TASK REQUIREMENTS —
Exactly reproduce the lines from the line containing "[rVV10] Cr₂MoTe₆ (C2/m, no." to the end of the data below, inclusive, and nothing else.

Dataset entries —
════════════════
Zr2CTe (space group P6_3/mmc, hexagonal) was studied in DFT (PBEsol), where its formation energy equals -1.02 eV per atom. ordered Cd0.5Hg0.5Te (space group P3m1, trigonal) (biaxially strained by +1.5% in the (0001) plane) was studied in hybrid DFT (HSE06), where its calculated energy gap equals 0.29 eV. Within DFT (PBEsol), ordered GaP0.75As0.25 (space group Cm, monoclinic) (+3% uniaxial deformation along [010], cell otherwise fixed) is found to have a directional harmonic mean hole mass ⟨1/mh*⟩⁻¹ of 0.163 mₑ. Within PET-MAD-S 1.6+D3(BJ) (machine-learned potential), ZnO (space group F-43m) is found to have a shear modulus (VRH average) of 38.32 GPa, a Hill Young's modulus EH of 105.9 GPa, an elastic constant C11 of 172.3 GPa, an elastic constant C12 of 138.8 GPa and an elastic constant C44 of 65.96 GPa. When ZnO (P63mc) is measured, the Young's modulus is 122 GPa (single crystal). When ZnO (zincite, P63mc) is measured, the shear modulus is 46.8 GPa (single crystal, 298 K). RuAl2 (space group I4/mmm, tetragonal) was studied in DFT (PBE), where its formation energy equals -0.65 eV per atom. Within MACE-MPA-0 (machine-learned potential), LaNiSi (space group I4_1md, tetragonal) (biaxially strained by -1% in the (001) plane) is found to have an atomic volume of 20.4 Å³/atom. Within DFT (PBE), MgZnO2 (space group Cm) (+3% shear strain between [100] and [010]) is found to have a strain-induced change in total energy of 1.490 meV/atom and a τ_shear of 1.300 GPa. CuAu-type In0.5Ga0.5P was studied in PET-OMAD-S+D3(BJ) (machine-learned potential), where its atomic volume equals 22.0 Å³/atom. Within GW (G₀W₀@LDA), SrTiO3 (space group Amm2) (-3% uniaxial strain along [001]) is found to have a calculated energy gap of 3.27 eV. Experiment gives unstrained SrTiO3 (Pm-3m) a band gap of 3.2 eV (powder, photoelectrochemical photocurrent spectrum). Within DFT (PBE), ZrNbC2 (space group R-3m, rhombohedral) (uniaxially strained by +1.5% along [0001]) is found to have an atomic volume of 12.1 Å³/atom. TiWO5 (space group Pmn21) was studied in DFT (PBE), where its me* equals 0.84 mₑ. Within DFT (PBE), Ni5Cd4Ga (space group P4/m, tetragonal) (in the Ni5Zn4Ga lattice) is found to have a ⟨dNN⟩ of 2.439 Å and a mean Cd-site bond distance (CN = 14) of 2.705 Å. cubic GeSe was studied in PW91, where its formation energy equals -0.22 eV per atom. Measurements on GeSe (Pnma) find a formation enthalpy of -50.3 kJ/mol (298.15 K). Within GFN1-xTB (tight binding), ordered Ge0.5Si0.5C (space group P3m1, trigonal) is found to have a calculated energy gap of 2.46 eV. Within PW91, ScFeGe (space group P-62m, hexagonal) is found to have a DOS near EF (about ±0.2 eV) of 1.054 states/eV per atom, a spin polarization P close to the Fermi level of -52.30 % and a max. atomic spin moment ms of 1.606 μB. In experiments on it, the ordered moment is 0.53 μB (hexagonal Fe2P-type, single crystal, for Fe, 4 K, single-crystal neutron diffraction). scheelite ThGeO4 (biaxially strained by -0.75% in the (001) plane) was studied in PET-OMat-S (machine-learned potential), where its atomic volume equals 12.9 Å³/atom. Measurements on unstrained ThGeO4 (I41/amd) find a volume of 14.24 Å³/atom (diffraction).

compound, symmetry, theory, solar absorptance of a flat surface [%], "T_vis (daylight, 200 nm thick film) [%]", plasmonic FOM (−Re ε/Im ε) at 555 nm, reflectance (555 nm) [%], polarised reflectance contrast ΔR at 555 nm [points]
AlTa₇N₈, Fm3̄m, r²SCAN, 18, 0.00, 1.87, 81, 0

Computed values

| crystal | theory | remark | result |
|---|---|---|---|
| cubic BaF2 (111)/orthorhombic GeSe (001) stack | r2SCAN+rVV10 with HSE06 band edges | - | valence offset (film less substrate) -4.24 eV; conduction offset (film less substrate) 3.27 eV |
| cubic NaBr (100)/rhombohedral KNO3 (11-20) stack | r2SCAN+rVV10 with HSE06 band edges | - | valence offset (film less substrate) 1.26 eV; conduction offset (film less substrate) 1.54 eV |
| hexagonal YSi2 (10-11) on tetragonal Cu2ZnGeS4 (001) | r2SCAN+rVV10 | this method failed a lab check: work of separation | work of separation 0.904 J/m² |
| I4/mmm In(101) on Pm-3m LaCd(100) | r2SCAN+rVV10 | - | work of separation 2.00 J/m²; shortest distance across 3.25 Å; contact potential 1.20 eV |
| hexagonal Lu (10-10) on orthorhombic Y3GaO6 (110) | r2SCAN+rVV10 | - | shortest distance across 2.11 Å; interface dipole 1.70 eV |
| cubic Al (100) on tetragonal LaOF (001), fit 3 | r2SCAN+rVV10 | - | shortest distance across 1.86 Å; interface dipole 1.04 eV |
| Cm B4C(010) on P-4m2 CdZnTe2(100) [zincblende (110)] | r2SCAN+rVV10 | - | work of separation 1.66 J/m²; shortest distance across 2.22 Å; interface dipole -0.338 eV |
| I41/a SrMoO4(001) on P63mc ZnO(11-20) | r2SCAN+rVV10 with HSE06 band edges | - | valence offset (film less substrate) -1.34 eV; conduction offset (film less substrate) 1.32 eV |
| F-43m NdPdBi(110) on P63mc BeO(11-20) | r2SCAN+rVV10 with HSE06 band edges | 4f levels left out | valence offset (film less substrate) 5.40 eV; conduction offset (film less substrate) -3.98 eV |
| tetragonal Mo5Si3 (100) on tetragonal MoSi2 (001) | r2SCAN+rVV10 | - | work of separation 4.17 J/m²; shortest distance across 2.30 Å; contact potential -0.284 eV |
| Cmce Ga(001) on Im-3m W(111) | r2SCAN+rVV10 | - | work of separation 4.20 J/m²; shortest distance across 2.59 Å; contact potential -0.0414 eV |
| hexagonal Nb5N6 (10-10) on cubic Au (100), fit 4 | r2SCAN+rVV10 | - | work of separation 2.79 J/m²; shortest distance across 2.67 Å; contact potential -1.51 eV |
Computed values

As substituting for Si at the Σ19 (331)[1-10] symmetric tilt grain boundary in diamond-cubic Si, charge 0e, solute coverage 1/0.97 nm⁻² by GGA-PBEsol (remark: not checked against measurements; a carrier is delocalized, so it depends on the cell's size) -> minimum segregation energy over all sites, relative to a substitutional site in bulk Si (negative if bound) -0.20 eV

We ran DFT-HSE06 on a (1 0 0)-oriented Cs2TeCl4Br2 surface in I4/mmm (15.1 Å film) and found that its surface energy is 0.07 J/m2. Experimentally, CdS (P63mc) has a refractive index of 2.32. When B1 cadmium sulfide is calculated with mTASK, the E_onset (α = 10 μm⁻¹) is 3.753 eV, the 589 nm reflectivity is 19.66 %, the n(589 nm) is 2.593, the k at 589 nm is 0.000, the n(193 nm) is 1.480 and the k at 193 nm is 2.355.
DFT results

Q: What does LDA give for Rh on 2-plane ZnSe on GaP(110)?
A: The electron Schottky barrier is 1.76 eV, the log10 of the midgap density of states is 13.30 per eV and cm², the interfacial work of separation is 1.09 J/m² and the interface slope parameter S is 0.17.

Q: What does PBEsol interface lineup with HSE06 bulk band edges including spin-orbit coupling give for the Y3Si5/Si junction with La-first stacking and a doping level of 2.5 × 10²⁰/cm³?
A: The electron Schottky barrier is 0.521 eV.

Q: What does PBE give for Ir on P on Si(110)?
A: The electron Schottky barrier is 1.16 eV, the log10 of the midgap density of states is 14.47 per eV and cm² and the interfacial work of separation is 2.64 J/m².

Task: estimate the PBE result for CoSi2-contacted silicon with a type-B interface and a doping level of 1×10²⁰/cm³.
Answer: electron Schottky barrier 0.385 eV, interfacial work of separation 2.79 J/m², depth of the Fermi level in the slab's own bands 0.00 eV and log₁₀ of the contact resistivity for p-type doping -8.44 Ω cm²

Q: What does r2SCAN give for La on 3-plane MgS on Si(110)?
A: The electron Schottky barrier is 0.645 eV.

Q: What does PBEsol interface lineup with HSE06 bulk band edges including spin-orbit coupling give for NiSi2 on Si, type A, 1/3 Al in plane 1, doped to 3 × 10²⁰ cm⁻³?
A: The electron Schottky barrier is 0.815 eV.

Task: estimate the r2SCAN result for Al on 1-plane AlP on Si(110).
Answer: electron Schottky barrier 1.03 eV

Task: estimate the PBE result for the Ag–BeTe–GaP(110) heterostructure with 3 atomic planes of BeTe.
Answer: electron Schottky barrier 1.66 eV, log10 of the midgap density of states 13.02 per eV and cm², interfacial work of separation 0.741 J/m² and interface slope parameter S 0.33

Q: What does r2SCAN give for Rh on 3-plane AlP on GaP(110)?
A: The electron Schottky barrier is 1.62 eV.

Task: estimate the LDA result for the Ca/1-layer BeTe/Si(110) heterostructure.
Answer: electron Schottky barrier 0.683 eV, interfacial work of separation 1.74 J/m² and interface slope parameter S 0.14

Task: estimate the LDA result for the Ca-first Sc3Si5/Si interface with 2/3 Ga in plane 2 and a doping concentration of 3 × 10²⁰ cm⁻³.
Answer: electron Schottky barrier 0.453 eV, interfacial work of separation 2.39 J/m², depth of the Fermi level in the slab's own bands 0.00 eV and log₁₀ of the contact resistivity for p-type doping -9.14 Ω cm²

Q: What does r2SCAN give for the Pt–GaAs(110) interface?
A: The electron Schottky barrier is 0.766 eV.
In experiments on Pt on GaAs, the Schottky barrier for electrons is 0.94 eV (300 K, n-type).

Task: estimate the PBE result for the Pt–GaP(110) interface.
Answer: electron Schottky barrier 1.50 eV, interfacial work of separation 4.55 J/m² and interface slope parameter S 0.042
In experiments on Pt on GaP, the Schottky barrier for electrons is 1.45 eV (300 K, n-type, highest reported value).

Q: What does PBE give for Ag on 3-plane BeTe on GaAs(110)?
A: The electron Schottky barrier is 1.09 eV, the log10 of the midgap density of states is 13.41 per eV and cm² and the interfacial work of separation is 0.760 J/m².

Q: What does PBE give for the Rh/1-layer BeSe/Si(110) heterostructure?
A: The electron Schottky barrier is 1.12 eV, the interfacial work of separation is 1.50 J/m² and the interface slope parameter S is 0.25.

Task: estimate the LDA result for BaRuO3 on BO2-ended BaZrO3 at −2% strain, with Ca in its skin.
Answer: electron Schottky barrier 1.74 eV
Q: What does r2SCAN give for Sr₃SbBO₃ (space group P6₃/mmc)?
A: The atomic volume is 21.1 Å3/atom.

Q: What does r2SCAN give for Sc₃As₂Te (space group P6₃/mmc)?
A: The atomic volume is 22.0 Å3/atom.

Q: What does r2SCAN give for MgZn2P2 (space group P-3m1)?
A: The atomic volume is 17.3 Å3/atom.

Q: What does r2SCAN+U+rVV10 give for MnCl₂·2H₂O (space group C2/m)?
A: The atomic volume is 12.6 Å3/atom.
As measured, it has a volume of 13.22 Å³/atom (diffraction).

Task: estimate the r2SCAN+rVV10 result for CdZnTeSe (space group I2₁2₁2₁).
Answer: atomic volume 28.1 Å3/atom

Q: What does r2SCAN give for SnNb₃S₆ (space group P6₃/mcm)?
A: The atomic volume is 21.3 Å3/atom.

Task: estimate the r2SCAN result for ullmannite-type BiIrTe.
Answer: atomic volume 23.6 Å3/atom

Q: What does r2SCAN give for SrO₂ (space group C2/c)?
A: The atomic volume is 14.6 Å3/atom.
In experiments on SrO2 (I4/mmm), the volume is 13.76 Å³/atom (diffraction).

* an isolated pair of neutral P and Ti atoms, lowest electronic state found, classical scattering by the repulsive part of the potential, by centre-of-mass energy: scalar-relativistic LDA (remark: not checked against measurements) transport cross-section σtr at E = 100 eV 3.10 Å², transport cross-section σtr at E = 300 eV 1.86 Å², transport cross-section σtr at E = 1000 eV 0.843 Å², transport cross-section σtr at E = 3000 eV 0.374 Å²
Calculated properties

ZrO2:(Sc,V) in the polar Pca2₁ phase, on 3.12% and 3.12% of cation sites respectively, relaxed lattice parameters and positions (zero stress), one Zr30ScVO64 SQS, no configurational averaging / DFT (LDA) (remark: not checked against measurements) / lattice constant a 5.217 Å / lattice constant b 5.005 Å / lattice constant c 5.025 Å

Simulation summary

Compound, Space group, System, Functional, Remark, Result
VSnS3Se, P3m1, keeping the VPtS3Se lattice, r2SCAN+D3(BJ), -, electronic density of states near the Fermi level (within about 0.2 eV) 0.246 states/eV per atom; DOS spin polarization near EF 84.92 %; maximum local spin moment 1.248 μB
NbPtS3Se, P3m1, -, GFN1-xTB (tight binding), doubtful: it relaxed to a cell whose proportions differ from the given one's by over 8%, electronic density of states near the Fermi level (within about 0.2 eV) 1.172 states/eV per atom
delafossite PdCoO2, R-3m, +3.6% shear strain between [11-20] and [1-100], AM05, -, electronic density of states near the Fermi level (within about 0.2 eV) 0.207 states/eV per atom; average electron speed at the Fermi level 4.152 10⁵ m/s; strain energy Es 3.658 meV per atom; shear stress τ 3.315 GPa
YAuF6, R-3, -, PBEsol+U, -, electronic density of states near the Fermi level (within about 0.2 eV) 0.899 states/eV per atom
SrTaIr, P4/nmm, -, LDA, -, electronic density of states near the Fermi level (within about 0.2 eV) 0.729 states/eV per atom
η-Ti3N2, R-3m, pressure: 5 GPa, HSE, -, electronic density of states near the Fermi level (within about 0.2 eV) 0.249 states/eV per atom
MgPdGa, I4mm, -, SCAN+rVV10, -, electronic density of states near the Fermi level (within about 0.2 eV) 0.270 states/eV per atom; average electron speed at the Fermi level 8.940 10⁵ m/s
CdZrNi2, P4/mmm, -, GGA-PBEsol, -, electronic density of states near the Fermi level (within about 0.2 eV) 0.707 states/eV per atom; average electron speed at the Fermi level 3.846 10⁵ m/s; Hill-averaged shear modulus GH 46.05 GPa; Young's modulus E in the Hill approximation 123.3 GPa; C11 170.4 GPa; C12 119.5 GPa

SevenNet-0 (machine-learned potential) gives rhombohedral In5NAs3Sb in R3m, no. 160 a B0 of 47 GPa. r²SCAN+D3(BJ)-ATM gives orthorhombic NaCuSe in Cmcm, no. 63 (at 8 GPa) (remark: without LO-TO splitting) a highest-frequency Γ mode without LO–TO splitting of 332 cm⁻¹. GGA-PBEsol predicts that monoclinic BaSrScNbO6 in Cm, no. 8 (+0.5% biaxial strain in the (001) plane) has an average volume per atom of 13.4 Å³/atom. r²SCAN predicts that monoclinic HfNbTi2C4 in P2/m, no. 10 has a calculated band gap of 0.00 eV. GGA-PBEsol predicts that SrLaNO in R3m has a θD^el of 377.0 K. LDA gives tetragonal Hg2Zn2SeTe3 in P-4m2, no. 115 a B0 of 54 GPa. PET-MAD-S 1.6 (machine-learned potential) predicts that Ta3In in P4/mmm has a C44 of 76.18 GPa, a Poisson's ratio (Hill) of 0.313, a longitudinal wave velocity of the polycrystalline aggregate of 3.921 km s⁻¹, a transverse acoustic velocity vT in polycrystalline form of 2.046 km s⁻¹ and a θD^el of 256.9 K. GGA-PBEsol predicts that tetragonal Pd2AgSn in P4/mmm, no. 123 (remark: without LO-TO splitting) has a highest-frequency Γ mode without LO–TO splitting of 165 cm⁻¹. r²SCAN gives rhombohedral Pb4SnSe3Te2 in R3m, no. 160 a lowest q = 0 optical phonon frequency ν_opt (minus sign if imaginary) of -37.95 cm⁻¹. MACE-MPA-0 (machine-learned potential) gives cubic TiPtSi in F-43m, no. 216 (at 3 GPa) an average volume per atom of 16.9 Å³/atom. r²SCAN gives Cd2Be2S3Se in R3m (-1.5% uniaxial strain along [1-100], other dimensions held) (remark: without LO-TO splitting) a highest-frequency Γ mode without LO–TO splitting of 620 cm⁻¹. HSE predicts that Ca3PbF8 in Pm-3m (-0.8% biaxial strain in the (001) plane) has a calculated band gap of 6.43 eV.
Q: What does r²SCAN+rVV10 with HSE06 band edges give for Fm-3m ScAs(100) on I4/mmm Sr2TiO4(001), fit 2 (remark: this method failed a lab check: a barrier's change between two metals on one substrate)?
A: The electron barrier is 0.358 eV and the hole barrier is 3.18 eV.

Q: What does r²SCAN+rVV10 with HSE06 band edges give for fcc Ag (111)/SiO2 (001) [I-42d], coincidence cell 3 (remark: this method failed a lab check: a barrier's change between two metals on one substrate)?
A: The electron barrier is 3.74 eV and the hole barrier is 4.09 eV.
Experimentally, Ag on SiO2 has a Schottky barrier for electrons of 4.2 eV (metal Fermi level to SiO2 conduction band edge, MOS structure).

Task: estimate the r²SCAN with HSE06 band edges result for an YAs/CdTe (110) stack (remark: this method failed a lab check: a barrier's change between two contacts on one III–V crystal; this method failed a lab check: a barrier's change between two nitrides or other such compounds on Si or Ge).
Answer: electron barrier 0.0822 eV and hole barrier 1.16 eV

Q: What does r²SCAN+rVV10 with HSE06 band edges give for orthorhombic Cu2SnTe3 (010)/tetragonal Ba2CaWO6 (112) (remark: this method failed a lab check: a barrier's change between two metals on one substrate)?
A: The electron barrier is 0.874 eV and the hole barrier is 3.37 eV.

Q: What does r²SCAN+rVV10 with HSE06 band edges give for cubic YP (100)/cubic GaP (100), coincidence cell 2 (remark: this method failed a lab check: a barrier's change between two metals on one substrate)?
A: The electron barrier is 1.99 eV and the hole barrier is 0.225 eV.

Task: estimate the r²SCAN+rVV10 with HSE06 band edges result for cubic TiN (100)/tetragonal BiOCl (001) (remark: this method failed a lab check: a barrier's change between two metals on one substrate).
Answer: electron barrier -0.509 eV and hole barrier 3.87 eV

Q: What does r²SCAN+rVV10 with HSE06 band edges give for tetragonal FePt (101)/hexagonal BeO (0001)A (remark: this method failed a lab check: a barrier's change between two metals on one substrate)?
A: The electron barrier is 4.90 eV and the hole barrier is 4.70 eV.

Q: What does r²SCAN+rVV10 with HSE06 band edges give for rock-salt NdS (100)/rhombohedral RbLuSe2 (11-20), coincidence cell 2 (remark: this method failed a lab check: a barrier's change between two metals on one substrate; 4f levels left out)?
A: The electron barrier is 0.283 eV and the hole barrier is 2.37 eV.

First-principles data

PET-OMat-S+D3(BJ) (machine-learned potential) gives a sheet of monoclinic In2GaSe3 (space group Cm) (1 monolayer) an energy of formation of -0.43 eV per atom.
PBE+D3(BJ) gives the point defect Te_Se (q = 0) (next to 3 As and 3 Sb) in monoclinic AsSb3Se3Te3 (space group Cm) (30-atom supercell) a mean outward shift of the defect site's first shell of neighbours of 0.076 Å and a largest shift of a host atom of 0.092 Å.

[DFT (PBEsol)] RbMg₄Sb₃ (P4/mmm, no. 123), -1% [001] uniaxial strain: electron effective mass m* = 0.36 m_e
[HSE06@PBE] zinc orthosilicate-II, -2% [001] uniaxial strain: calculated smallest direct gap = 4.771 eV; vs measured: unstrained Zn2SiO4 (willemite, R-3): band gap 5.4 eV
[HSE06 hybrid DFT] K2NiF4-type calcium orthosilicate, at 16 GPa: unit cell dimension a = 3.471 Å, unit cell dimension c = 11.39 Å, D_calc = 4.169 g/cm^3, mean NN distance = 1.892 Å, minimum distance from Si to its nearest neighbors = 1.736 Å, longest center-to-vertex distance in the Si coordination polyhedron = 1.790 Å; vs measured: Ca2SiO4 (I4/mmm) at ambient pressure: a = 3.564, c = 11.66 Å (powder); Ca2SiO4 (β, larnite, P21/c) at ambient pressure: density 3.338 g/cm³ (X-ray density)
[r2SCAN meta-GGA] Ga₃BiTe₂ (I4/mmm, no. 139): electronic DOS in a window of about ±0.2 eV centered on the Fermi energy = 0.344 states/eV per atom
[PBEsol0] LiYTi₂O₆ (R3, no. 146), +0.5% [112̄0] uniaxial strain: calculated smallest direct gap = 5.575 eV
[DFT-LDA] MnFeZn₂ (I4/mmm, no. 139), at 3 GPa: calculated energy band gap = 0.00 eV
[rigid-ion Morse (force field)] Sr₃ZrTi₂O₉ (P3̄m1, no. 164) (remark: without LO-TO splitting): ω_max(Γ) = 899 cm^-1
[GLLB-SC] spinel CdGa2O4 (Fd-3m), at 4 GPa: electron effective mass m* = 0.27 m_e
[r2SCAN meta-GGA] NaBe₄As₂P (C2/m, no. 12): E_form = -0.34 eV/atom
[MS1] Sc4AsTe4 (C2/m): E_form = -1.34 eV/atom
[rVV10] Cr₂MoTe₆ (C2/m, no. 12), in the unit cell of V₂MoTe₆ (remark: doubtful): total magnetic moment per atom = 0.39 μB per atom
[HSE06 hybrid DFT] Cu₂CaSiS₃Se (Cm, no. 8): calculated smallest direct gap = 2.977 eV
[PET-OMAD-S (machine-learned potential)] ferroelectric lithium metatantalate (R3c, no. 161), +2% [11̄00] uniaxial strain: E(ε) − E(0) = 2.475 meV per atom, uniaxial normal stress (compression negative) = 3.736 GPa
[vdW-DF3-opt2] HfZrPt₂Pd₄ (P4/mmm, no. 123), (110) biaxial strain, ε = -0.8% (remark: doubtful: the average over energy may be far from the value at the Fermi level itself, and can even change the other way): electronic DOS in a window of about ±0.2 eV centered on the Fermi energy = 0.291 states/eV per atom
[r²SCAN+rVV10] TlCrO₂Cl₂ (Pmm2, no. 25), ferromagnetic (010) planes stacked antiferromagnetically: total magnetic moment per atom = 0.00 μB per atom
[DFT (PBEsol)] SnGeO₄ (Cm, no. 8): E_form = -1.56 eV/atom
════════════════
RESPONSE TO THIS EXERCISE —
[rVV10] Cr₂MoTe₆ (C2/m, no. 12), in the unit cell of V₂MoTe₆ (remark: doubtful): total magnetic moment per atom = 0.39 μB per atom
[HSE06 hybrid DFT] Cu₂CaSiS₃Se (Cm, no. 8): calculated smallest direct gap = 2.977 eV
[PET-OMAD-S (machine-learned potential)] ferroelectric lithium metatantalate (R3c, no. 161), +2% [11̄00] uniaxial strain: E(ε) − E(0) = 2.475 meV per atom, uniaxial normal stress (compression negative) = 3.736 GPa
[vdW-DF3-opt2] HfZrPt₂Pd₄ (P4/mmm, no. 123), (110) biaxial strain, ε = -0.8% (remark: doubtful: the average over energy may be far from the value at the Fermi level itself, and can even change the other way): electronic DOS in a window of about ±0.2 eV centered on the Fermi energy = 0.291 states/eV per atom
[r²SCAN+rVV10] TlCrO₂Cl₂ (Pmm2, no. 25), ferromagnetic (010) planes stacked antiferromagnetically: total magnetic moment per atom = 0.00 μB per atom
[DFT (PBEsol)] SnGeO₄ (Cm, no. 8): E_form = -1.56 eV/atom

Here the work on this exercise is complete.